Where do you recommend businesses start?
I have a client from Florida that said they pick one or two things a year on their family business list. Like, starting a family council, drafting a family employment policy, making sure the estate planning agrees with the succession planning. And so over the years they've done a great deal of work and there's never been a crisis. A family can easily get overwhelmed if they look at a book or go to a conference and say, 'Oh my God we need all this.' I think every family tends to approach it differently, at their own pace, and have different needs.

McCann's Top Three Family Business Issues
1. Educating the family and starting the dialogue
“My firm and the program at Stetson were big believers that the deep discussion has to happen first. So if you create a company, who do you want to work there? It may be the difficult discussion that one of your kids, though you love them greatly, isn't yet qualified to work there.”

2. Management
“Depending on the size of the business, have we professionalized the business or is it all about the founder? If I'm the key personality in business, if I leave all those relationships with suppliers and customers go down the drain, then maybe I haven't created something sustainable.”

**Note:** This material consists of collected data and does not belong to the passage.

vdW-DF2 predicts that Ga4BN4Sb (space group R3m) has a density of states within about 0.2 eV of the Fermi energy of 0.082 states/eV per atom. LDA gives tetragonal SrNbAsO2 (space group P4/mmm) a density of states within about 0.2 eV of the Fermi energy of 0.122 states/eV per atom. WC gives monoclinic WGaP (space group C2) (under biaxial strain of +3% in the (001) plane) a calculated band gap E_g of 0.0 eV. PBEsol gives Ba2BiTaO6 (space group R-3) (at 4 GPa) a median photon energy hν for optical transitions of 6.616 eV. SevenNet-0 (machine-learned potential) predicts that cubic Bi4SiSe8 (space group F-43m) has an atomic volume of 31 Å3/atom. r2SCAN predicts that Ta4ZrFe5 (space group P4/mmm) (at 6 GPa) has a magnetization M of 0.4 Bohr magnetons per atom. HSE06 predicts that monoclinic La2ZnPtO6 (space group C2/m) has a calculated band gap E_g of 3.4 eV. PBEsol gives cubic La6Al2NO (space group Fm-3m) (under biaxial strain of -2% in the (110) plane) an atomic volume of 24 Å3/atom. r2SCAN gives cubic Cs2TlAlCl6 (space group Fm-3m) (with the lattice vectors of Cs2TlRhCl6) an average distance from each atom to its closest neighbor of 2.686 Å and a mean distance between the aluminum site and the 6 closest atoms of 2.325 Å. PBEsol gives monoclinic Cd3MgS2Te2 (space group Pm) an atomic volume of 29 Å3/atom. PET-OMat-S (machine-learned potential) gives tetragonal Ge3SnSe2Te2 (space group P4mm) (+1.6% axial strain in the [110] direction) an atomic volume of 27 Å3/atom. PBEsol predicts that NaGeP (space group R3m) has a CBM effective mass of 0.27 mₑ. r2SCAN gives rhombohedral Zn2Mg3S4Se (space group R3m) a formation energy per atom of -1.3 eV/atom. r2SCAN gives rhombohedral Ti3CrSi4 (space group R-3m) a density of states within about 0.2 eV of the Fermi energy of 0.511 states/eV per atom. r2SCAN0 predicts that orthorhombic ordered MgSe0.125Te0.875 (space group Pmm2) (+1.5% axial strain in the [010] direction) has a calculated band gap E_g of 4.0 eV. SOGGA11-X predicts that Cs2CaPb2Te4 (space group C2/m) has a calculated band gap E_g of 2.7 eV. MS1 gives tetragonal Ti2MoPd (space group P4/mmm) a formation energy per atom of -0.5 eV/atom. HSE06 predicts that tetragonal RuFe3Zn4 (space group P4/mmm) (remark: doubtful: the cell isn't fully relaxed) has a density of states within about 0.2 eV of the Fermi energy of 0.333 states/eV per atom, a spin polarisation of the electronic states near the Fermi level of -31.04 % and a largest local magnetic moment (spin contribution) of 3.271 Bohr magnetons. HSE06 gives cubic IrSb (space group F-43m) a calculated band gap E_g of 0.0 eV. vdW-DF-C09 predicts that monoclinic WTiSn2Se8 (space group C2/m) (under biaxial strain of -0.5% in the (001) plane) (remark: doubtful: the average over energy may be far from the value at the Fermi level itself, and can even change the other way) has a density of states within about 0.4 eV of the Fermi energy of 0.510 states/eV per atom. PBEsol gives monoclinic Au3InSbBi (space group P21/m) a calculated band gap E_g of 0.0 eV. HSE06 predicts that monoclinic Ag2ZnSiO4 (space group Pc) (under biaxial strain of +1.6% in the (001) plane) has a calculated E_g^dir of 2.274 eV. PET-MAD-S 1.6 (machine-learned potential) gives orthorhombic B5N3PAs (space group Imm2) a Voigt–Reuss–Hill shear modulus of 184.7 GPa, a Hill Young's modulus E_H of 442.6 GPa, a Poisson's ratio (Hill) of 0.198, a calculated Vickers hardness (empirical relation) of 27.88 GPa, an isotropic aggregate V_P of 11.00 km s⁻¹ and a transverse sound velocity v_t of the polycrystalline aggregate of 6.746 km s⁻¹. HSE12s predicts that trigonal La2SiBr2 (space group P-3m1) has a calculated E_g^dir of 0.621 eV. PET-OMAD-S (machine-learned potential) predicts that ScHfGa4 (space group F-43m) has an atomic volume of 17 Å3/atom. HSE06 gives orthorhombic GaAl3P2As2 (space group Cmm2) a cell parameter a of 7.878 Å, a unit-cell parameter b of 7.879 Å, a cell parameter along the c axis of 5.573 Å, a density of 3.480 g/cm³ and an average distance from each atom to its closest neighbor of 2.398 Å. HSE06+BSE gives CaTiGe2O7 (space group C2) (-1% biaxial strain in the (001) plane) a binding energy of the first direct exciton of 1.183 eV, a photon energy of the first optically allowed exciton resonance of 4.002 eV and a n_BSE(589 nm) of 2.098. r2SCAN predicts that trigonal Ga5AlN3As3 (space group P3m1) (under biaxial strain of +1.2% in the (0001) plane) has an atomic volume of 17 Å3/atom. PET-OMat-S (machine-learned potential) gives VMo2 (space group P21/m) a B_0 of 229 GPa. GW (G0W0 from HSE06) gives monoclinic MgIn2Se2Te2 (space group C2) (under biaxial strain of -1.2% in the (001) plane) a calculated E_g^dir of 2.304 eV. r2SCAN predicts that tetragonal PtNi2CuRu4 (space group P4mm) has a density of states within about 0.2 eV of the Fermi energy of 1.146 states/eV per atom, a Voigt–Reuss–Hill shear modulus of 116.1 GPa, a Hill Young's modulus E_H of 304.8 GPa, an elastic stiffness constant C11 of 408.8 GPa, an elastic stiffness constant C12 of 208.7 GPa and an elastic stiffness constant C13 of 226.3 GPa. WC gives ilmenite CdSnO3 (space group R-3) an atomic volume of 13 Å3/atom.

DFT results

A surface Ir atom (bonded to 9 Ir, and to N of the adsorbate; 1.2 Å below the adsorbate-free surface's top heavy atom) beside intact adsorbed benzotriazole on p(2×2)-O/Ir(111) (0.25 ML, fcc hollow) (at a coverage of 0.98/nm²) was studied in PBEsol ΔSCF on r2SCAN+rVV10 geometries (remark: its lab check passed, but had no case like this), where its iridium 4f7/2 electron binding energy below the Fermi level after calibration against a single experimental peak equals 60.63 eV and its Ir 4f7/2 core-level shift with respect to the substrate line equals -0.17 eV.
MoOI4* dissociation to MoOI3* + I* at the (321) surface of molybdenum was studied in harmonic transition-state theory on optB88-vdW//rev-vdW-DF2 (remark: the same calculation in rev-vdW-DF2 missed its lab check on barriers; a pose with a barely broken bond is lower), where its log₁₀(k_−1/s⁻¹), reverse step, per site with θ = 1 for each reacting adsorbate, T = 300 °C equals -4.5.
Within r2SCAN+rVV10, the reaction HfCp2Me2 → Hf(C5H5)2Me* + Me* (HfCp2Me2 = bis(cyclopentadienyl)dimethylhafnium) at a full inhibitor layer of (dimethylamino)trimethylsilane (bound by SiMe3(NMe2) → SiC5H14N* + ½ H2; 2.0 per nm²) on bare W(110) (1.48 nm² cell) (remark: the inhibitors move aside, over an unknown barrier) is found to have a Bader charge of the reacting W atom at the transition state of -0.03 e, a Bader charge of the reacting Hf atom at the transition state of 2.03 e and a Bader charge of the reacting C atom at the transition state of -0.41 e.
extra O atom at an interstitial site in an Ru(0001)/a-Al2O3/Ru(0001) sandwich (1.4 Å from the outermost atomic plane of the electrode at interface 1, 10.5×10¹³ cm⁻²) was studied in HSE (remark: one site in one model; includes a wider rearrangement of the stack; run without spin; only its sign was checked against measurements), where its change in the barrier to electrons at the gate electrode (positive when the effective work function goes up) equals -0.18 eV.
The reaction Al(NMe2)* + 2 F* → Al vacancy + AlF2(NMe2)(g) at a top Al atom (originally bonded to 5 F) on α-AlF3(01-12) at its fivefold site (1.92 nm² cell) was studied in RPBE//r2SCAN+rVV10 (remark: not checked against measurements; a state may be metastable), where its E_des of the etch product equals 2.31 eV.
A Ga atom (in C2H6Ga; bonded to 2 C, and to Si of the surface) of reacted GaMe3 (split into C2H6Ga (on Si) and CH3 (on Si)) on Si(100)-(2×1), with one F on each dimer atom (coverage 0.85 per nm²) was studied in r2SCAN+rVV10 (remark: other products may be lower), where its bond distance R(Ga–C) equals 1.95 Å, its adsorbate–substrate bond distance d(Ga–Si) equals 2.43 Å and its vertical offset Δz from the highest non-H atom of the pre-adsorption surface equals 0.9 Å.
gaseous ZnEt(OSiH3) (name: ethyl(siloxo)zinc) was studied in ωB97M-V//ωB97X-D3(BJ) (remark: not checked against measurements), where its VIE equals 10.19 eV, its adiabatic ionization energy equals 9.48 eV, its adiabatic EA equals 0.12 eV and its anion VDE equals 1.14 eV.
the gas-phase dissociative ionization e⁻ + Ti(NHMe)(OMe)3 → Ti(NHMe)(OMe)2⁺ + OCH3 + 2 e⁻ was studied in B2GP-PLYP-D3(BJ)//ωB97X-D3(BJ) (remark: not checked against measurements), where its 0 K thermochemical threshold energy equals 10.31 eV.
the AsGaIn≡As• defect near the interface of Al2O3 on As-ended In0.5Ga0.5As(001) (1.4 Å into the In0.5Ga0.5As from interface 2, the lower As-terminated (001) face of In0.5Ga0.5As against Al2O3, total charge 0, reaction: among the atoms of As• + H2O, a step that breaks O-H and forms As-H) was studied in r2SCAN+rVV10 (remark: one path at one site in one model; a more direct path may be much lower; the reactants have a lower arrangement; not checked against measurements), where its forward barrier height equals 0.21 eV.
Within ωB97M-V//PBE0-D3(BJ), the gas-phase reaction Ba(OiPr)2 → Ba(OH)(OiPr) + propene (remark: not checked against measurements) is found to have a ΔrH(298 K) of 61.1 kJ/mol, a Gibbs free energy of reaction at 298 K and 1 bar of 8 kJ/mol, a Gibbs free energy of reaction at 500 K and 1 bar of -31 kJ/mol and a Gibbs free energy of reaction at 700 K and 1 bar of -70 kJ/mol.
Within LDA, NaTaO3 in its perovskite form (coherent (001) layer, biaxial misfit strain u_m = -2%, Pnma phase, pseudo-cubic axes ordered a ≤ b) (remark: not checked against measurements) is found to have a unit cell parameter a of 3.770 Å, a lattice parameter b of 3.770 Å, a c of 3.891 Å, a formula unit volume V_fu of 55.30 Å3 and an avg. ∠M–X–M (X = anion linking MX₆ octahedra) of 152.7 degrees.
Within r²SCAN, Ti:Hf0.5Zr0.5O2 in the antipolar Pbca phase, 6.25 cation% Ti (on a (111) polar-phase template at +2% epitaxial strain, in its own energetically favored orientation, one Hf15Zr15Ti2O64 quasirandom configuration) (remark: not checked against measurements) is found to have a relative energy with respect to the ferroelectric Pca2_1 film of 14.4 meV per formula unit.
Within HSE, the C_Si–Mg_Si pair in quartz (SiO2) in P3_221 (charge -1, spin 1/2, about C1 symmetry, nucleus: Si with 4 O at 1.56 to 1.65 Å, 4.66 Å from the atom with the most spin) (remark: the isotropic part lacks core polarization) is found to have a Fermi-contact hyperfine coupling a for silicon-29 of -1.16 MHz and an axial spin-dipolar term b of the ²⁹Si A-tensor (A∥ = a_iso + 2b) of -0.24 MHz.
Within r2SCAN+rVV10, ZnMe2 adsorbed on bare C54-TiSi2(001) (0.64 intact molecules per nm²) (remark: not checked against measurements; the thin slab distorts; the surface is metastable, as it has a lower form) is found to have an adsorption energy, negative when adsorption is favourable of -2.04 eV.
Within r2SCAN on r2SCAN+rVV10 geometries, an O atom (bonded to C, and to Ga of the surface) of intact adsorbed CO2 on pristine surface of amorphous InGaZnO4 (at a coverage of 0.86/nm²) (remark: one small patch, and a learned potential made the glass; a bond of the surface opens) is found to have a ground-state Bader charge of O of -1.22 e, a final-state Bader charge of O, including the core-hole charge of -0.69 e and an increase in the adsorbate's Bader electron population with the core hole (an overestimate of the charge transfer) of 0.39.
Within r2SCAN on r2SCAN+rVV10 geometries, a Hf atom (bonded to 4 Cl, and to 2 Ni and Si of the surface) of intact adsorbed HfCl4 on clean NiSi(010) surface (indexed in Pnma with b as the shortest axis) (at a coverage of 0.89/nm²) (remark: the thin slab distorts; the surface is metastable, as it has a lower form) is found to have a ground-state Bader charge of Hf of 2.11 e, a final-state Bader charge of Hf, including the core-hole charge of 1.80 e and an increase in the adsorbate's Bader electron population with the core hole (an overestimate of the charge transfer) of 1.08.
Within PBEsol ΔSCF on r2SCAN+rVV10 geometries, a C atom (bonded to 2 H, and to O and Al of the surface) of intact adsorbed CH2 on amorphous Al2O3 with 7.2 OH groups/nm² (at a coverage of 0.90/nm²) (remark: not checked against measurements; one small patch, and a learned potential made the glass; the surface is metastable, as it has a lower form; at best metastable, as a reacted form is lower; a bond of the surface opens) is found to have an E_B(C 1s) − E_B(C 1s of C bonded to 4 H in gas-phase CH4) of -0.46 eV.
Within B2GP-PLYP-D3(BJ)//ωB97X-D3(BJ), gaseous GaHI (name: hydridoiodogallium) (remark: not checked against measurements) is found to have a VIE of 8.06 eV, an adiabatic ionization energy of 7.12 eV and an adiabatic EA of 2.10 eV.
Within r²SCAN, an O vacancy near the interface of HfO2/SiO2 on Si(001) (1.6 Å into the amorphous HfO2 from interface 2, the first interface of SiO2 with HfO2, total charge +1, reaction: H in the O vacancy → the vacancy + H on a nearby anion) (remark: one path at one site in one model; an end point may not be fully relaxed; only H's modes are counted; not checked against measurements) is found to have a ZPE correction to the forward barrier (H) of -0.030 eV, a zero-point energy contribution to the forward reaction barrier for deuterium of -0.021 eV, a ZPE(transition state) − ZPE(final state) for hydrogen of -0.137 eV, a ΔE_ZPE,rev (D) of -0.097 eV, a ZPE correction to ΔE_rxn with ordinary hydrogen (protium) of 0.107 eV and a ZPE correction to the reaction energy (D) of 0.076 eV.
TiO2 anatase (I41/amd film, (001) orientation, biaxial strain of -1%, a ≤ b along the ideal anatase axes) was studied in GGA-PBEsol (remark: the same calculation in r2SCAN+rVV10 missed its lab check; r2SCAN+rVV10 missed a lab check of how strain shifts anatase's soft mode), where its soft-mode wavenumber along a equals 243 1/cm, its soft TO mode frequency for E ∥ b equals 243 1/cm, its frequency of the soft mode polarized along c equals 322 1/cm, its ratio of the soft-mode dielectric strength to the ionic permittivity along a equals 0.73, its soft-mode dielectric strength normalised to the sum over all polar phonons (E ∥ b) equals 0.73 and its relative contribution of the soft mode to the lattice dielectric constant along c equals 1.
Within r²SCAN, Hf2Pt3 in I4/mmm (r2SCAN structure) (remark: the lattice has imaginary phonons at 295 K in one or more functionals) is found to have a Sharvin conductance per unit area through the (001) plane of 0.435 ×10¹⁵ S/m², a Sharvin conductance per unit area through the (100) plane of 0.583 ×10¹⁵ S/m², a Sharvin conductance per unit area through the (110) plane of 0.619 ×10¹⁵ S/m², a Sharvin conductance per unit area through the (101) plane of 0.581 ×10¹⁵ S/m² and a Sharvin conductance per unit area through the (111) plane of 0.617 ×10¹⁵ S/m².
the reaction Ti(NH2)CpCl2* → Ti(NH2)CpCl* + Cl* on N/Ti-terminated TiN(100) was studied in harmonic transition-state theory on RPBE//rev-vdW-DF2, where its log10 of the rate constant of the forward reaction in s⁻¹ at 200 °C equals 11.4, its log10 of the rate constant of the forward reaction in s⁻¹ at 300 °C equals 11.7, its log10 of the rate constant of the forward reaction in s⁻¹ at 400 °C equals 11.8 and its log₁₀(k_−1/s⁻¹), reverse step, per site with θ = 1 for each reacting adsorbate, T = 300 °C equals 6.6.
a free-standing (100) film of 6 cation layers cut from polar orthorhombic (Pca21) HfO2 (polar axis c, with 2 HF taken up on each face per 25 Å² cell) was studied in HSE06 on r2SCAN+rVV10 geometries (remark: not checked against measurements; sensitive to the arrangement of H), where its vacuum-level difference ΔE_vac between the two sides (absolute value) equals 0.00 eV and its ionization energy shift with respect to the bare film (referenced to the bulk band edge, average of both faces) equals -0.39 eV.
Zr_In in ZB InP (charge state +1, free-carrier scattering neglected, defect concentration 1 × 10²⁰ cm⁻³) was studied in HSE06 (partly with r2SCAN force constants) + T-matrix and Boltzmann transport (remark: the same calculation in r2SCAN missed its lab check on dopants that give free carriers; the defect's scattering is probably a little low), where its κ_L (300 K, defect IFC perturbation only) equals 34.8 W m-1 K-1.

Calculated properties

formula	space group	system	method	remark	result	experimental value
HfV2WO10	P4	P = 2.5 GPa	AM05	-	calculated lowest direct band-gap energy E_dir 1.086 eV	-
AgInTe2	P3m1	+0.8% isotropic strain within the (0001) plane	PBEsol	-	volume 33.5 A^3/atom	unstrained AgInTe2 (I-42d): volume = 33.02 Å³/atom (diffraction)
Cu4NiAl5	P4/mmm	-	r²SCAN	-	formation enthalpy -0.30 eV/atom	-
MgHf2C	R3m	-	RPA@PBEsol	doubtful: it includes the strain energy of another functional's geometry	formation enthalpy -0.48 eV/atom	-
Na2H4ScO4Cl	P4/nmm	-	G0W0+BSE	-	electron–hole binding energy of the lowest direct excitonic state 1.582 eV; first bright exciton energy E_X 6.005 eV; refractive index n at 589 nm with electron-hole interaction 1.635	-
Nb6AlSnC2	Fm-3m	-	HSE06	doubtful: it includes the strain energy of another functional's geometry	formation enthalpy -0.24 eV/atom	-
YScTi4Co2	Pm	P = 5 GPa	PET-MAD-S 1.6 (machine-learned potential)	-	volume 16.9 A^3/atom	-
ordered Hf0.5Zr0.5O2	Cmmm	-	BEEF-vdW	-	volume 13.0 A^3/atom	-
Ba2CdPBi	Cmc2_1	-	SCAN+rVV10	-	CBM effective mass 0.12 m0	-
BaPd2S4	P2_1/m	-	MACE-MPA-0 (machine-learned potential)	-	formation enthalpy -0.83 eV/atom	-
Ti2VAu	Ama2	-	PET-OMat-S (machine-learned potential)	without LO-TO splitting	highest Γ-point phonon frequency 306 1/cm	-
Re3Ir	Pm-3m	on the lattice of Mn3Ir	BEEF-vdW	-	DOS within ~0.2 eV of E_F 0.612 states/eV per atom; ⟨v_F⟩ 6.663 10⁵ m/s; shear modulus (VRH average) 375.9 GPa; aggregate Young's modulus Y (VRH) 986.4 GPa; elastic modulus C11 1171 GPa; elastic modulus C12 726.4 GPa	-
Ag2MgSiS4	Pmn2_1	at the lattice parameters of Ag2CdSiS4	r²SCAN	-	hole effective mass (harmonic mean over directions) 1.077 m0	-
C2H8N2	P21/c	at 1 GPa	PET-OMAD-S+D3(BJ) (machine-learned potential)	-	volume 6.1 A^3/atom	C2H8N2 (P21/c) at ambient pressure: volume = 6.74 Å³/atom (296 K, diffraction)
Pb2BiInS5	Cmc21	-	r²SCAN	-	hole effective mass (harmonic mean over directions) 0.592 m0	-
WTi2Si2C5	R3m	-	r²SCAN	-	DOS within ~0.2 eV of E_F 0.325 states/eV per atom	-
DFT results

According to HSE, vigezzite (CaNb2O6) has a calculated Eg^dir of 4.66 eV and a calculated E_gap with SO coupling of 4.65 eV. At the r²SCAN+rVV10 level, CuAlBr4 [Pna2_1] shows a formation enthalpy of -0.96 eV per atom. According to r²SCAN, a (11-22)-oriented NiAs-type CuSn surface [P6_3/mmc] has a surface energy γ of 0.78 J/m². According to r²SCAN, V4CdC2 [P-3m1] has a ρ of 6.69 g/cm³, a signed distance to the hull of all other phases (positive above) of 41 meV atom⁻¹, a cohesive energy (E_coh) of 5.45 eV per atom and a DOS(EF) of 0.58 per eV per atom.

3. Ownership and governance
“Say I'm this entrepreneurial founder, but I have the three daughters. The business has grown. We have more employees. We have more owners. Well I just can't turn on a dime any more; I may have to have a board. I may have to have people vote on things. There has to be accountability.”

Executive Summary
Firm. McCann & Associates Industry. Family business consulting Key. Trust and communication are paramount in keeping family dynamics healthy.